From 1789 to 1808 the United States had a policy of unrestricted immigration; from 1808 to the 1920s the United States had a policy of unrestricted immigration for people of European origins; and from the 1920s to the 1960s the United States had a policy of restricted immigration that favored people from Northwestern Europe.[1] These changes reflected struggles between economic necessity and national identity.
In 1960, 70 percent of immigrants came from Europe.[2] Early in 1964, in a little noticed part of his campaign for a “Great Society,” President Lyndon B. Johnson proclaimed that “a nation that was built by immigrants of all lands can ask those who now seek admission “What can you do for our country?’ But we should not be asking ‘In what country were you born?’” The election of a liberal Congress in November 1964 opened the flood-gates for a host of long-stalled reforms.[3]

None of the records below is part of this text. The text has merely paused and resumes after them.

Relaxed structures from a DFT study of these cases:
- tricarbonyl(trimethylenemethane)ruthenium adsorbed on a full inhibitor layer of HCOOH (bound by HCOOH → CHO2* + ½ H2; 7.6 per nm²) on bare Ru(0001)
- the reaction Ru(tmm)(CO)3 → Ru(tmm)(CO)2* + CO* (Ru(tmm)(CO)3 = tricarbonyl(trimethylenemethane)ruthenium) at a full inhibitor layer of HCOOH (bound by HCOOH → CHO2* + ½ H2; 7.6 per nm²) on bare Ru(0001)
- the reaction [CHO2]* + Ru(tmm)(CO)3 → [CHO2]Ru(tmm)(CO)2* + CO (Ru(tmm)(CO)3 = tricarbonyl(trimethylenemethane)ruthenium) at a full inhibitor layer of HCOOH (bound by HCOOH → CHO2* + ½ H2; 7.6 per nm²) on bare Ru(0001)
- the reaction Ru(tmm)(CO)3 → C7H5O3Ru* + H* (by C-H scission; Ru(tmm)(CO)3 = tricarbonyl(trimethylenemethane)ruthenium) at a full inhibitor layer of HCOOH (bound by HCOOH → CHO2* + ½ H2; 7.6 per nm²) on bare Ru(0001)
- tricarbonyl(trimethylenemethane)ruthenium adsorbed on a full inhibitor layer of HCOOH (bound by HCOOH → CHO2* + ½ H2; 7.6 per nm²), less one molecule per cell, on bare Ru(0001)
- the reaction Ru(tmm)(CO)3 → Ru(tmm)(CO)2* + CO* (Ru(tmm)(CO)3 = tricarbonyl(trimethylenemethane)ruthenium) at a full inhibitor layer of HCOOH (bound by HCOOH → CHO2* + ½ H2; 7.6 per nm²), less one molecule per cell, on bare Ru(0001)
- the reaction Ru(tmm)(CO)3 → C7H5O3Ru* + H* (by C-H scission; Ru(tmm)(CO)3 = tricarbonyl(trimethylenemethane)ruthenium) at a full inhibitor layer of HCOOH (bound by HCOOH → CHO2* + ½ H2; 7.6 per nm²), less one molecule per cell, on bare Ru(0001)
- the reaction [CHO2]* + Ru(tmm)(CO)3 → [CHO2]Ru(tmm)(CO)2* + CO (Ru(tmm)(CO)3 = tricarbonyl(trimethylenemethane)ruthenium) at a full inhibitor layer of HCOOH (bound by HCOOH → CHO2* + ½ H2; 7.6 per nm²), less one molecule per cell, on bare Ru(0001)

They can include metastable forms and reference structures, such as a clean host or a free molecule. Learned potentials proposed many of the starting structures, and made any amorphous part.

A slab (C12H12O24Ru100), relaxed in r2SCAN+rVV10 with the first 50 atoms held:
148
Lattice="13.485 0 0 -6.7425 11.6784 0 0 0 25" pbc="T T F"
Ru 0 1.557 6
Ru 2.697 1.557 6
Ru 5.394 1.557 6
Ru 8.091 1.557 6
Ru 10.788 1.557 6
Ru -1.349 3.893 6
Ru 1.348 3.893 6
Ru 4.045 3.893 6
Ru 6.742 3.893 6
Ru 9.439 3.893 6
Ru -2.697 6.229 6
Ru 0 6.229 6
Ru 2.697 6.229 6
Ru 5.394 6.229 6
Ru 8.091 6.229 6
Ru -4.046 8.564 6
Ru -1.349 8.564 6
Ru 1.348 8.564 6
Ru 4.045 8.564 6
Ru 6.742 8.564 6
Ru -5.394 10.9 6
Ru -2.697 10.9 6
Ru 0 10.9 6
Ru 2.697 10.9 6
Ru 5.394 10.9 6
Ru 1.348 0.779 8.126
Ru 4.045 0.779 8.126
Ru 6.742 0.779 8.126
Ru 9.439 0.779 8.126
Ru 12.136 0.779 8.126
Ru 0 3.114 8.126
Ru 2.697 3.114 8.126
Ru 5.394 3.114 8.126
Ru 8.091 3.114 8.126
Ru 10.788 3.114 8.126
Ru -1.349 5.45 8.126
Ru 1.348 5.45 8.126
Ru 4.045 5.45 8.126
Ru 6.742 5.45 8.126
Ru 9.439 5.45 8.126
Ru -2.697 7.786 8.126
Ru 0 7.786 8.126
Ru 2.697 7.786 8.126
Ru 5.394 7.786 8.126
Ru 8.091 7.786 8.126
Ru -4.046 10.121 8.126
Ru -1.349 10.121 8.126
Ru 1.348 10.121 8.126
Ru 4.045 10.121 8.126
Ru 6.742 10.121 8.126
Ru -2.696 6.224 10.243
Ru 0.007 6.227 10.239
Ru 5.4 6.224 10.244
Ru 1.342 8.567 10.247
Ru 4.041 8.569 10.247
Ru 0.006 1.562 10.256
Ru 2.701 1.557 10.256
Ru 5.39 1.554 10.258
Ru 8.091 1.561 10.256
Ru 10.792 1.565 10.255
Ru -1.347 3.891 10.257
Ru 1.349 3.896 10.265
Ru 4.048 3.885 10.251
Ru 6.741 3.887 10.257
Ru 9.439 3.891 10.259
Ru 2.704 6.227 10.251
Ru 8.093 6.228 10.254
Ru -4.054 8.565 10.25
Ru -1.342 8.565 10.251
Ru 6.732 8.563 10.25
Ru -5.396 10.9 10.256
Ru -2.701 10.897 10.264
Ru -0.001 10.892 10.262
Ru 2.69 10.908 10.251
Ru 5.39 10.906 10.255
Ru 1.346 0.743 12.298
Ru 6.781 0.747 12.299
Ru 4.052 0.758 12.3
Ru 9.477 0.803 12.294
Ru 12.122 0.803 12.289
Ru 0.022 3.124 12.308
Ru 2.683 3.094 12.305
Ru 5.409 3.099 12.304
Ru 8.067 3.116 12.302
Ru 10.796 3.159 12.301
Ru 4.056 5.444 12.282
Ru 9.465 5.441 12.293
Ru -1.3 5.496 12.281
Ru 1.407 5.478 12.292
Ru 6.748 5.468 12.285
Ru -0.013 7.747 12.303
Ru -2.73 7.797 12.272
Ru 2.681 7.79 12.25
Ru 5.342 7.803 12.286
Ru 8.049 7.765 12.289
Ru -4.057 10.082 12.296
Ru -1.36 10.129 12.311
Ru 1.342 10.112 12.293
Ru 4.031 10.105 12.286
Ru 6.739 10.134 12.288
O -0.678 6.607 13.98
O 6.773 5.638 14.347
O -2.907 7.893 14.337
O 1.31 10.223 14.349
O 1.243 0.513 14.361
O 4.133 0.61 14.357
O 7.035 0.552 14.368
O 9.708 0.847 14.361
O 11.951 0.861 14.356
O 2.468 3.014 14.365
O 5.608 3.069 14.354
O 7.862 3.127 14.366
O 0.217 3.171 14.376
O 10.78 3.41 14.375
O 9.614 5.328 14.373
O 3.971 5.484 14.351
O 1.74 5.723 14.371
O 7.863 7.596 14.355
O 5.105 7.947 14.365
O -4.067 9.811 14.366
O 4.032 9.918 14.363
O -1.498 10.326 14.38
O 6.793 10.284 14.357
C 10.831 0.853 14.92
C 1.341 3.041 14.923
C 6.729 3.09 14.916
C 10.181 4.36 14.934
C 2.868 5.625 14.923
C 7.302 6.623 14.913
C -3.515 8.819 14.912
C 4.588 8.944 14.926
C -6.106 11.244 14.917
C 0.849 11.24 14.916
C -2.053 11.322 14.922
C -0.646 6.632 15.298
H -1.071 5.704 15.723
H 10.833 0.855 16.018
H 1.343 2.969 16.019
H 6.721 3.077 16.014
H 10.167 4.351 16.033
H 2.88 5.68 16.02
H 7.272 6.635 16.01
O -0.205 7.531 15.966
H -3.552 8.776 16.009
H 4.601 8.952 16.024
H -6.123 11.255 16.015
H -2.05 11.338 16.021
H 0.914 11.258 16.011

A slab (C19H18O27Ru101), relaxed in r2SCAN+rVV10 with the first 50 atoms held:
165
Lattice="13.485 0 0 -6.7425 11.6784 0 0 0 27.5" pbc="T T F"
Ru 0 1.557 6
Ru 2.697 1.557 6
Ru 5.394 1.557 6
Ru 8.091 1.557 6
Ru 10.788 1.557 6
Ru -1.349 3.893 6
Ru 1.348 3.893 6
Ru 4.045 3.893 6
Ru 6.742 3.893 6
Ru 9.439 3.893 6
Ru -2.697 6.229 6
Ru 0 6.229 6
Ru 2.697 6.229 6
Ru 5.394 6.229 6
Ru 8.091 6.229 6
Ru -4.046 8.564 6
Ru -1.349 8.564 6
Ru 1.348 8.564 6
Ru 4.045 8.564 6
Ru 6.742 8.564 6
Ru -5.394 10.9 6
Ru -2.697 10.9 6
Ru 0 10.9 6
Ru 2.697 10.9 6
Ru 5.394 10.9 6
Ru 1.348 0.779 8.126
Ru 4.045 0.779 8.126
Ru 6.742 0.779 8.126
Ru 9.439 0.779 8.126
Ru 12.136 0.779 8.126
Ru 0 3.114 8.126
Ru 2.697 3.114 8.126
Ru 5.394 3.114 8.126
Ru 8.091 3.114 8.126
Ru 10.788 3.114 8.126
Ru -1.349 5.45 8.126
Ru 1.348 5.45 8.126
Ru 4.045 5.45 8.126
Ru 6.742 5.45 8.126
Ru 9.439 5.45 8.126
Ru -2.697 7.786 8.126
Ru 0 7.786 8.126
Ru 2.697 7.786 8.126
Ru 5.394 7.786 8.126
Ru 8.091 7.786 8.126
Ru -4.046 10.121 8.126
Ru -1.349 10.121 8.126
Ru 1.348 10.121 8.126
Ru 4.045 10.121 8.126
Ru 6.742 10.121 8.126
Ru 5.39 1.561 10.245
Ru 5.4 6.223 10.244
Ru 1.35 8.566 10.242
Ru -2.708 10.903 10.244
Ru 0.004 1.56 10.259
Ru 2.697 1.559 10.253
Ru 8.094 1.561 10.253
Ru 10.793 1.562 10.257
Ru -1.346 3.89 10.256
Ru 1.347 3.897 10.267
Ru 4.046 3.889 10.251
Ru 6.74 3.889 10.256
Ru 9.442 3.892 10.259
Ru -2.691 6.226 10.255
Ru 0.005 6.228 10.26
Ru 2.702 6.224 10.254
Ru 8.094 6.227 10.256
Ru -4.05 8.559 10.25
Ru -1.344 8.564 10.263
Ru 4.043 8.568 10.252
Ru 6.738 8.562 10.254
Ru -5.396 10.898 10.254
Ru 0.004 10.895 10.252
Ru 2.691 10.907 10.254
Ru 5.391 10.903 10.259
Ru 1.35 0.737 12.298
Ru 4.056 0.749 12.274
Ru 6.771 0.748 12.277
Ru 9.469 0.794 12.297
Ru 12.118 0.794 12.299
Ru 0.022 3.114 12.309
Ru 2.684 3.089 12.305
Ru 5.403 3.098 12.299
Ru 8.062 3.115 12.302
Ru 10.788 3.148 12.301
Ru 4.054 5.446 12.283
Ru 9.465 5.436 12.298
Ru -1.306 5.474 12.3
Ru 1.403 5.473 12.306
Ru 6.749 5.47 12.289
Ru -2.712 7.797 12.291
Ru 0.007 7.786 12.293
Ru 2.688 7.791 12.252
Ru 5.352 7.8 12.286
Ru 8.066 7.763 12.295
Ru -4.043 10.075 12.285
Ru -1.371 10.136 12.267
Ru 1.336 10.119 12.296
Ru 4.031 10.099 12.29
Ru 6.745 10.131 12.293
O 4.41 0.096 14.166
O 6.931 0.545 14.341
O 5.582 3.062 14.35
O 3.966 5.477 14.344
O 6.79 5.656 14.346
O 1.287 0.496 14.365
O 9.673 0.806 14.357
O 11.919 0.833 14.362
O 2.471 2.99 14.369
O 0.22 3.109 14.37
O 7.833 3.112 14.361
O 10.724 3.364 14.356
O 9.589 5.3 14.364
O -1.117 5.681 14.358
O 1.731 5.665 14.388
O 7.926 7.592 14.358
O -0.071 7.676 14.355
O 5.147 7.948 14.36
O -2.772 7.96 14.364
O -3.976 9.845 14.358
O 4.012 9.884 14.368
O 1.164 10.206 14.363
O 6.825 10.277 14.364
C 10.794 0.824 14.923
C 1.336 2.999 14.928
C 6.706 3.085 14.918
C 10.165 4.334 14.924
C 2.866 5.558 14.933
C 7.345 6.627 14.915
C -0.608 6.684 14.916
C -3.375 8.907 14.93
C 4.619 8.936 14.927
C -6.062 11.227 14.927
C 0.68 11.226 14.921
C 4.289 0.576 15.338
H 3.829 1.565 15.43
H 10.788 0.834 16.019
H 1.339 2.928 16.023
H 6.697 3.079 16.014
H 10.18 4.335 16.02
H 2.891 5.536 16.029
H 7.321 6.631 16.011
H -0.627 6.694 16.013
H -3.359 8.923 16.026
H 4.669 8.96 16.023
H -6.062 11.232 16.024
H 0.659 11.235 16.017
O -2.058 11.619 16.332
O 2.158 8.137 16.732
C 1.182 8.67 16.925
O 3.532 3.594 17.726
C 4.038 2.563 17.871
C 6.602 1.471 18.146
O 7.706 1.819 18.156
Ru 4.819 0.907 18.275
H -4.065 10.723 18.455
H -1.785 9.784 18.684
C -3.758 11.56 19.075
C -1.531 10.632 19.311
H 2.197 0.541 19.418
H -0.583 10.578 19.832
C -2.575 11.43 19.862
C 4.623 0.993 20.439
H 3.882 1.697 20.797
H 5.562 0.994 20.981

A slab (C18H18O26Ru101), relaxed in r2SCAN+rVV10 with the first 50 atoms held:
163
Lattice="13.485 0 0 -6.7425 11.6784 0 0 0 27.5" pbc="T T F"
Ru 0 1.557 6
Ru 2.697 1.557 6
Ru 5.394 1.557 6
Ru 8.091 1.557 6
Ru 10.788 1.557 6
Ru -1.349 3.893 6
Ru 1.348 3.893 6
Ru 4.045 3.893 6
Ru 6.742 3.893 6
Ru 9.439 3.893 6
Ru -2.697 6.229 6
Ru 0 6.229 6
Ru 2.697 6.229 6
Ru 5.394 6.229 6
Ru 8.091 6.229 6
Ru -4.046 8.564 6
Ru -1.349 8.564 6
Ru 1.348 8.564 6
Ru 4.045 8.564 6
Ru 6.742 8.564 6
Ru -5.394 10.9 6
Ru -2.697 10.9 6
Ru 0 10.9 6
Ru 2.697 10.9 6
Ru 5.394 10.9 6
Ru 1.348 0.779 8.126
Ru 4.045 0.779 8.126
Ru 6.742 0.779 8.126
Ru 9.439 0.779 8.126
Ru 12.136 0.779 8.126
Ru 0 3.114 8.126
Ru 2.697 3.114 8.126
Ru 5.394 3.114 8.126
Ru 8.091 3.114 8.126
Ru 10.788 3.114 8.126
Ru -1.349 5.45 8.126
Ru 1.348 5.45 8.126
Ru 4.045 5.45 8.126
Ru 6.742 5.45 8.126
Ru 9.439 5.45 8.126
Ru -2.697 7.786 8.126
Ru 0 7.786 8.126
Ru 2.697 7.786 8.126
Ru 5.394 7.786 8.126
Ru 8.091 7.786 8.126
Ru -4.046 10.121 8.126
Ru -1.349 10.121 8.126
Ru 1.348 10.121 8.126
Ru 4.045 10.121 8.126
Ru 6.742 10.121 8.126
Ru 5.39 1.561 10.247
Ru 5.4 6.223 10.245
Ru 1.35 8.566 10.24
Ru -2.708 10.903 10.245
Ru 0.005 1.56 10.259
Ru 2.697 1.559 10.254
Ru 8.093 1.561 10.254
Ru 10.793 1.562 10.257
Ru -1.346 3.891 10.257
Ru 1.347 3.897 10.266
Ru 4.046 3.888 10.252
Ru 6.74 3.889 10.257
Ru 9.441 3.892 10.26
Ru -2.691 6.226 10.256
Ru 0.004 6.228 10.259
Ru 2.702 6.224 10.253
Ru 8.094 6.227 10.256
Ru -4.05 8.56 10.25
Ru -1.344 8.564 10.262
Ru 4.044 8.568 10.251
Ru 6.738 8.562 10.254
Ru -5.396 10.898 10.255
Ru 0.003 10.896 10.252
Ru 2.691 10.908 10.253
Ru 5.392 10.904 10.258
Ru 2.688 7.79 12.249
Ru 1.35 0.737 12.299
Ru 4.056 0.748 12.277
Ru 6.771 0.746 12.282
Ru 9.468 0.795 12.297
Ru 12.117 0.794 12.298
Ru 0.021 3.115 12.309
Ru 2.683 3.091 12.305
Ru 5.404 3.099 12.301
Ru 8.062 3.114 12.303
Ru 10.788 3.149 12.301
Ru 4.054 5.446 12.284
Ru 9.465 5.436 12.298
Ru -1.305 5.475 12.303
Ru 1.403 5.473 12.304
Ru 6.749 5.47 12.29
Ru -2.712 7.798 12.291
Ru 0.007 7.787 12.291
Ru 5.352 7.801 12.287
Ru 8.066 7.764 12.294
Ru -4.043 10.077 12.286
Ru -1.37 10.134 12.267
Ru 1.336 10.12 12.293
Ru 4.032 10.101 12.288
Ru 6.744 10.131 12.293
O 4.398 0.106 14.175
O 6.93 0.532 14.348
O 3.964 5.482 14.346
O 6.791 5.658 14.347
O -0.066 7.685 14.35
O 1.283 0.497 14.366
O 9.671 0.809 14.355
O 11.917 0.833 14.363
O 2.469 2.996 14.368
O 0.218 3.111 14.37
O 5.582 3.065 14.351
O 7.833 3.111 14.363
O 10.726 3.366 14.357
O 9.59 5.302 14.365
O -1.111 5.69 14.362
O 1.729 5.67 14.383
O 7.924 7.595 14.357
O 5.136 7.948 14.363
O -2.772 7.964 14.364
O -3.978 9.847 14.358
O 4.006 9.887 14.363
O 1.177 10.197 14.355
O 6.821 10.277 14.364
C 10.792 0.824 14.922
C 1.335 3.004 14.927
C 6.705 3.087 14.92
C 10.167 4.336 14.924
C 2.863 5.578 14.931
C 7.346 6.629 14.915
C -0.596 6.694 14.915
C -3.377 8.91 14.93
C 4.592 8.929 14.927
C -6.067 11.228 14.926
C 0.692 11.212 14.92
C 4.278 0.603 15.34
H 3.839 1.603 15.414
H 10.784 0.832 16.019
H 1.338 2.933 16.023
H 6.694 3.083 16.015
H 10.182 4.337 16.021
H 2.887 5.583 16.028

A new immigration law compromised between the traditional policy that prioritized immigration from northwestern Europe and a new policy that prioritized candidates with skills and education needed by the United States. Conservatives chose family re-unification as the device for defending the traditional sources of immigration. The new “Immigration and Nationality Act” of 1965 capped annual immigration at about a million people and assigned about 80 percent of the slots to ‘family reunification” candidates, but only about 20 percent to “needed” candidates. Moreover, eligible family members shifted from spouse and small children to add adult children, brothers and sisters, and parents.
What looked to be a resounding victory for conservatives turned out to be something else entirely. While the Irish and Italians continued to migrate in droves from desperately broken societies, the rest of Europe dried up as a major source of migration to America. Britain, France, and Germany were both short of labor themselves and building “social” states that offered steadily rising standards of living for most people. Eastern Europe lay within the Soviet empire, from which few could escape. As a result, the large share of family reunification slots increasingly flowed toward the previous minority sources of Asia, Latin America, and Africa. By 2010, 90 percent of immigrants were from non-European sources.

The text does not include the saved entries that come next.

Relaxed structures from a DFT study of Mo on Hf's site in HfO2 (P21/c)

They can include metastable forms and reference structures, such as a clean host or a free molecule. Learned potentials proposed many of the starting structures, and made any amorphous part.

A periodic cell (Hf47MoO96, charge +1, net moment 1 μB), relaxed in HSE06:
144
Lattice="-4.2463 10.3485 -5.2284 4.2463 10.3485 5.2284 11.134 -5.1742 -5.2284" pbc="T T T"
Hf 7.783 7.544 -8.933
O 6.212 6.432 -7.964
O 6.604 3.915 -7.747
O 6.682 9.095 -7.732
O 8.509 1.715 -7.049
O 3.404 6.876 -7.049
O 8.521 6.885 -7.045
Hf 5.11 2.801 -6.751
Hf -0.011 7.977 -6.752
Hf 5.11 7.972 -6.761
Hf 7.34 0.218 -6.314
Hf 2.217 5.382 -6.316
Hf 7.333 5.393 -6.316
Hf 2.213 10.567 -6.317
Hf 7.325 10.553 -6.343
O 9.047 -0.882 -6.026
O 3.926 4.278 -6.025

Is there anything wrong with this approach? From the economic point of view, there is—at least in some eyes and some ways. On the one hand, traditionally, most immigrants came to America as young people seeking economic opportunity and political freedom. They found a hard and demanding land that gave nothing away and insisted that immigrants assimilate to an “Anglo-Saxon” culture. America ended up with lots of adaptable strivers. An Organization for Economic Cooperation and Development (OECD) study has reported that skill-based immigrants are more likely to be younger, better educated, more fluent in English, and quicker to get work than are the family-based immigrants. Thus, American immigration policy misses the opportunity to fully enrich the country’s human capital. On the other hand, a battle over limiting or reducing immigration is counter-productive for a country that is short of skilled labor and likely to suffer slower economic growth as a result.

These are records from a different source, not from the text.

Relaxed structures: Ti3Sr on amorphous SiO2

The learned potential PET-MAD made the oxide and the electrode by melting and quenching. DFT then relaxed the atoms toward forces of 0.1 eV/Å.

A periodic stack of oxide and electrode (O68Si34Sr11Ti33), relaxed in r2SCAN:
146
Lattice="10.5 0 0 0 10.5 0 0 0 25.0224" pbc="T T T"
O 4.884 10.166 0.001
O 3.887 2.049 0.137
O 1.703 5.772 0.229
O 3.726 7.694 0.168
Si 2.136 7.344 0.341
O 6.396 8.046 0.31
O 8.268 3.254 0.433
O 8.868 9.233 0.446
Si 4.924 8.686 0.663
Si 2.592 2.605 0.898
O 6.363 1.533 1.108
Si 7.802 8.227 1.115
O 8.663 6.824 1.216
Si 7.736 2.223 1.626
O 1.648 8.107 1.7
O 1.866 1.449 1.778
O 3.061 3.785 1.905
O 8.771 1.042 2.095
O 4.797 8.857 2.259
Si 8.92 6.175 2.649
O 7.411 8.738 2.592
O 9.945 4.873 2.88
O 7.361 3.048 2.977
O 10.339 9.441 3.046
Si 1.366 8.826 3.141
O 7.472 5.889 3.321
Si 9.435 0.282 3.401
Si 1.667 1.266 3.376
Si 5.971 9.008 3.38
Si 3.403 3.669 3.473
O 2.183 10.209 3.647
O 4.832 2.968 3.67
O 0.122 1.36 3.876
O 9.725 6.982 3.879
O 6.055 10.486 3.991
O 2.389 2.53 4.127
O 3.288 5.159 4.103
Si 6.334 3.007 4.244
O 1.96 7.726 4.233
Si 10.191 5.49 4.428
O 5.69 7.917 4.515
O 8.509 0.143 4.704
Si 7.453 5.558 4.913
Si 2.469 6.324 4.956
O 6.367 4.398 5.099
O 1.07 5.446 5.213
O 8.958 4.882 5.328
O 6.783 1.946 5.358
Si 6.897 0.197 5.505
O 7.265 6.709 5.996
Si 6.21 8.126 6.154
Sr 9.515 2.081 6.298
O 3.223 6.578 6.324
Sr 2.832 9.804 6.433
O 7.645 0.56 7.112
Sr 3.224 3.973 7.177
Ti 5.883 9.851 7.79
Ti 4.378 7.292 7.93
Ti 6.518 2.023 8.047
Sr 7.582 5.554 8.205
Ti 8.505 0.069 8.851
Ti 4.037 1.206 9.107
Ti 0.711 1.531 9.337
Ti 0.375 4.181 9.539
Sr 0.139 7.993 9.561
Ti 6.701 8.463 9.709
Ti 3.908 8.933 9.828
Ti 8.601 2.521 10.038
Ti 5.311 3.402 10.164
Ti 2.62 3.445 10.346
Ti 2.816 6.207 10.275
Ti 6.395 0.708 10.389
Ti 5.241 6.697 10.767
Ti 8.841 0.512 11.653
Ti 0.403 2.629 11.789
Ti 3.992 1.736 11.886
Sr 8.277 5.313 11.941
Sr 1.59 10.113 12.017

So there is a case for immigration reform. However, it should involve shifting (even reversing) the distribution of slots between “family” and “skill” immigrants. Of course, even this solution dodges the question of whether the United States should be aggressively recruiting from countries with a dim future—like Taiwan.
[1] From 1808 the involuntary immigration of African slaves was restricted; from the 1880s Asian immigration to the West Coast was restricted; and from 1924 the immigration of people from southern and eastern Europe was restricted.
[2] Greg Ip, “Kinship Emerges as Immigration Flashpoint,” WSJ, 18 January 2018; Tom Gjelten, “The Curious History of ‘Chain Migration’,” WSJ, 20-21 January 2018
[3] See: Julian Zelizer, “The Fierce Urgency of Now.” Greg Ip argues that Jonson saw immigrants as deserving the same right to equal treatment without regard to race that he wished to insure for American citizens.